Real estate investment and speculation
What is the difference between investment and speculation?
Investment seeks returns from the yield of an asset:
interest from bonds, dividends from stocks, rentals from real estate.
Speculation seeks to profit from a change in the asset price due to a shift in supply or demand.
Gold, for example, yields no interest income, and one holds it for the gain in the price.
People both invest in and speculate in real estate, often with the same property.
The yield of real estate can be implicit; one invests in one’s own house.
A homeowner obtains an implicit rental yield as housing services.
Real estate asset ownership can take varius forms.
1. The purchase of real estate properties:
houses, apartments, commercial r.e., farms, mines, forests.
Variations: one’s own house, vacation houses, rental properties.
A variant is a time share.
2. The purchase of options to buy property.
This includes leasing with an option to buy.
3. The purchase of units of a partnership.
Investors are typically limitd partners.
The general partners run the business.
All profits and losses and income flow to the partners.
But limited partners have passive losses that for taxes only offset passive income.
Limited partnerships have tax advantages in getting a share of depreciation, tax credits, and tax deductions, but they tremendously complicate income taxes, adding many forms.
A special case: low-income housing tax credit partnerships.
Often a firm has many partnerships, started in various years.
4. The purchase of shares of stock or of bonds of real-estate firms
such as construction, forests, and ownership of real estate.
Mining stocks are a separate area of investment.
You can also buy shares and bonds of government sponsored enterprises,
Fanny Mae (FNM) and Freddie Mac (FRE).
5. The purchase of shares in a REIT: real estate investment trust.
It is a company that owns and manages real estate.

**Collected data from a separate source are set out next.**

DFT results

Compound & Space group & System & measured & Functional & Remark & Calculated direct band gap [eV] \\
\hline
KAuSe2 & P4/mbm & - & - & hybrid DFT (HSE06) & - & 2.026 \\
Tl2H2I3Br & Fmm2, #42 & +1% biaxial strain in the (001) plane & - & hybrid DFT (HSE06) & - & 2.996 \\
SnIn2ZnN4 & I-42m, #121 & - & - & hybrid DFT (HSE06) & - & 0.849 \\
Ga2Al3P3N2 & R3m & - & - & HSE03+SOC & doubtful: the gap is so narrow that the bands may be crossed or inverted & 0.124 \\
Zn2MgO3 & I-4m2, #119 & -2.25% biaxial strain in the (110) plane & Zn2MgO3 (alloy, P63mc): band gap 3.99 eV (film, optical transmission) & mBJ & - & 3.245 \\
PbSnMg2PAs3 & P1, #1 & - & - & hybrid DFT (HSE06) & - & 0.949 \\
rhombohedral LaGaO3 & R-3c & +3.6% uniaxial strain along [1-100] & unstrained LaGaO3 (orthorhombic perovskite, Pnma): band gap 4.4 eV & HLE16 & doubtful & 1.873 \\
In2SeS & R3m, #160 & - & - & rev-vdW-DF2 & - & 0.414 \\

It does not pay corporate income taxes, all profits flowing to the share owners.
6. The purchase of shares in a mutal fund that owns REITs.
Some examples:
Cohen and Steers
Fidelity Real Estate Fund
A special case: indexed real estate funds, passively managed,
such as Vanguard Real Estate Index fund, or
iShares Dow Jones US Real Estate (IYR)
Cohen & Steers Realty Majors Index Fund (ICF)
There are also REITs which hold mortgages.
7. Bear-market funds, which sell short or own put options.
These profit when real estate falls.
Main example: Profunds Short Real Estate, SRPIX
8. Derivatives: call and put options on real estate stocks, such as construction firms.